The Arctic is warming faster than any other part of the planet.
As the permafrost thaws and the tundra burns, it is releasing powerful greenhouse gases that further accelerate warming.
Since the permafrost holds three times as much carbon as all the world’s forests combined, what’s happening in the Arctic is one of the most important aspects of climate change. It’s also one of the least understood.
For more than a decade, scientists from Woods Hole Research Center have been bringing college students to the remote Arctic to not only learn about Arctic change, but actively participate in climate research.
The experience has changed many students’ careers and lives. And many of those students have changed the course of research by introducing original questions and making unexpected discoveries. It’s called the Polaris Project, and a new book tells its story.

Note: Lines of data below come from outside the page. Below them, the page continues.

Approximate values: calculated results with some random noise added.

Property: charge-state transition level (+1/0) under the CBM; system: F on O's site next to a vacancy of Hf in monoclinic HfO2 (P21/c) (remark: the host may rearrange around F_O–v_Hf(+1); the host may rearrange around F_O–v_Hf(0)); approximate DFT-HSE06 value: 4.37 eV.
For C on La's site in hexagonal La2O3 (P-3m1) (remark: C_La(-3) can rearrange into a lower defect; C_La can rearrange into a lower defect; the host may rearrange around C_La(-3)), approximate DFT-HSE06 gives the charge-state transition level (+1/-3) under the CBM as about 1.44 eV.
Property: charge-state transition level (-2/-3) under the CBM; system: Be on Ga's site next to a vacancy of In in CuAu-I ordered InGaAs2 (P-4m2, an ordered alloy) (remark: Be_Ga–v_In(-3) can rearrange into a lower defect; Be_Ga–v_In can rearrange into a lower defect; at or just beyond a band edge in HSE06); approximate DFT-HSE06 value: 0.4 eV.
Method: approximate DFT-HSE06; property: charge-state transition level (+1/0) under the CBM; structure: Al-site Hf neighboring Al-site La (Hf<sub>Al</sub>–La<sub>Al</sub>) in α-Al<sub>2</sub>O<sub>3</sub> (R-3c); value: about 1.3 eV.
The approximate DFT-HSE06 functional places the charge-state transition level (0/-1) under the CBM for Si-site Ga neighboring O-site S (Ga<sub>Si</sub>–S<sub>O</sub>) in low quartz (SiO<sub>2</sub>) at about 5.2 eV.
For O-site N neighboring O-site N (N<sub>O</sub>–N<sub>O</sub>) in indium gallium zinc oxide InGaZnO<sub>4</sub> (P2/m, ordered arrangement of the alloy atoms), approximate DFT-HSE06 gives the charge-state transition level (+1/-1) under the CBM as about 0.57 eV.
The approximate DFT-HSE06 functional places the charge-state transition level (-2/-3) under the CBM for a nitrogen–silicon divacancy (V<sub>N</sub>–V<sub>Si</sub>) in Si<sub>2</sub>N<sub>2</sub>O (Cmc2<sub>1</sub>) (remark: v_N–v_Si(-2) can rearrange into a lower defect; v_N–v_Si(-3) can rearrange into a lower defect; v_N–v_Si(-3) may not be converged; v_N–v_Si can rearrange into a lower defect) at about 3.22 eV.
In the case of Hf-site La neighboring O-site N (La<sub>Hf</sub>–N<sub>O</sub>) in HfSiO<sub>4</sub> (I4<sub>1</sub>/amd) (remark: La_Hf–N_O(+1) has rearranged away from the named sites; the host may rearrange around La_Hf–N_O(+1)), the charge-state transition level (+1/0) under the CBM from approximate DFT-HSE06 is 5.51 eV.
As for O-site F neighboring Zr-site La (F<sub>O</sub>–La<sub>Zr</sub>) in zircon-type ZrSiO<sub>4</sub>, the charge-state transition level (+1/0) under the CBM with approximate DFT-HSE06 comes out at about 6.3 eV.
Going by approximate DFT-HSE06, the charge-state transition level (+1/0) under the CBM for antisite Zn on the Ga sublattice neighboring antisite Zn on the Ga sublattice (Zn<sub>Ga</sub>–Zn<sub>Ga</sub>) in indium gallium zinc oxide InGaZnO<sub>4</sub> (P2/m, ordered arrangement of the alloy atoms) should be 3.2 eV.
The approximate DFT-HSE06 value of the charge-state transition level (+1/0) under the CBM for Ti-site Ga neighboring Ti-site Nb (Ga<sub>Ti</sub>–Nb<sub>Ti</sub>) in rutile (TiO<sub>2</sub>) (remark: sensitive to the host's soft mode) is 3.71 eV.
Density functional theory with approximate DFT-HSE06 puts the charge-state transition level (+1/0) under the CBM for Al-site Si neighboring Al-site Y (Si<sub>Al</sub>–Y<sub>Al</sub>) in aluminum nitride AlN at about 0.41 eV.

The Big Thaw: Ancient Carbon, Modern Science, and a Race to Save the World features the photography of Chris Linder.
In the photos, we see methane bubbles coming up through a lake; trees falling over when the ground beneath them has collapsed; layers of the ground with big wedges of ice through them, and tiny, delicate flowers.

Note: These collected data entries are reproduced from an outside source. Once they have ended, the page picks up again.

Surrogate-model predictions

## Mg<sub>2</sub>SiO<sub>4</sub>(100) covered by PbBr<sub>2</sub>(101)
ML-r2SCAN+rVV10 results
work per unit area to separate the interface into two free surfaces: 0.8 J m-2

## YGe<sub>3</sub>(001) covered by Cr(100)
ML-r2SCAN+rVV10 results
work per unit area to separate the interface into two free surfaces: 2.7 J m-2

## Pmn21 WTe2(001) on P63/mmc Zr2N2S(0001)
ML-r2SCAN+rVV10 results
remark: this method failed a lab check: work of separation
work per unit area to separate the interface into two free surfaces: 0.6 J m-2

## PtGe<sub>2</sub>(010) covered by ZrS(001)
ML-r2SCAN+rVV10 results
work per unit area to separate the interface into two free surfaces: 1.3 J m-2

“A lot of times I'm on my hands and knees, in the mud, in the dirt, looking at the really small parts of the landscape that you could just walk right by,” Linder told Living Lab Radio.

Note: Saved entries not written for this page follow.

Estimated by a model fitted to DFT

| formula | space group | case | method | remark | result |
|---|---|---|---|---|---|
| theta-aluminum(III) oxide | - | S–F complex (S_{O}–F_{i}) | ML-predicted HSE06 | shallow levels aren't counted | transition level ε(2+/+) measured from the VBM 0.92 eV |
| polar orthorhombic hafnium(IV) oxide | Pca21 | Cu–Mn complex (Cu_{Hf}–Mn_{i}) | ML-HSE06 | shallow levels aren't counted | transition level ε(3-/4-) measured from the VBM 5.26 eV |
| 4H-carborundum | - | Sb–vacancy complex (Sb_{Si}–V_{Si}) | surrogate HSE06 | shallow levels aren't counted | transition level ε(+/0) measured from the VBM 0.76 eV |
| wurtzite GaN | P63mc | C on N's site next to Ca on Ga's site | ML-HSE06 | shallow levels aren't counted | transition level ε(4+/2+) measured from the VBM 0.62 eV |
Calculated results with some random noise added

{"compound": "InP", "space_group": "F-43m", "system": "Mg in interstitial configuration, q = +2, zinc-blende", "method": "approximate r2SCAN", "migration barrier (in all three dimensions) [eV]": 0.8}
{"compound": "HfO2", "space_group": "Pca21", "system": "interstitially diffusing B carrying total charge +3, polar orthorhombic", "method": "approximate r2SCAN", "migration energy (along [0 0 1]) [eV]": 0.91}
{"compound": "rutile GeO2", "system": "substitutional W on the Ge sublattice diffusing with a Ge vacancy, q = -2", "method": "approximate r2SCAN", "migration barrier (along [0 0 1]) [eV]": 4.7}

“You have these beautiful flowers that are only inches high. And if you're looking at them from a distance, all you see is these muted colors and rolling hills.”
Linder said he wishes everyone could spend time with climate scientists to get to know them better.
“Unfortunately, I feel like lately, in the last decade or two decades, people have lost trust or faith in science and scientific reasoning and the results that are communicated,” he said.
“But if people went in the field…I think that they would change their minds. You have to know these people. You have to go in the field with them to appreciate just how passionate they are about the work that they're doing…and the pressure that's placed on them to find these answers.”
The students are the ones who seem to have the most hope for the future, Linder said.
“Almost universally, the younger students did not seem affected by the climate change malaise or any kind of depression or overwhelming feeling of dread,” he said. “What I got from them was, ‘This is my chance to make a new understanding of this…we are going to drive solutions, we're going to drive understanding.’ And that's really exciting.”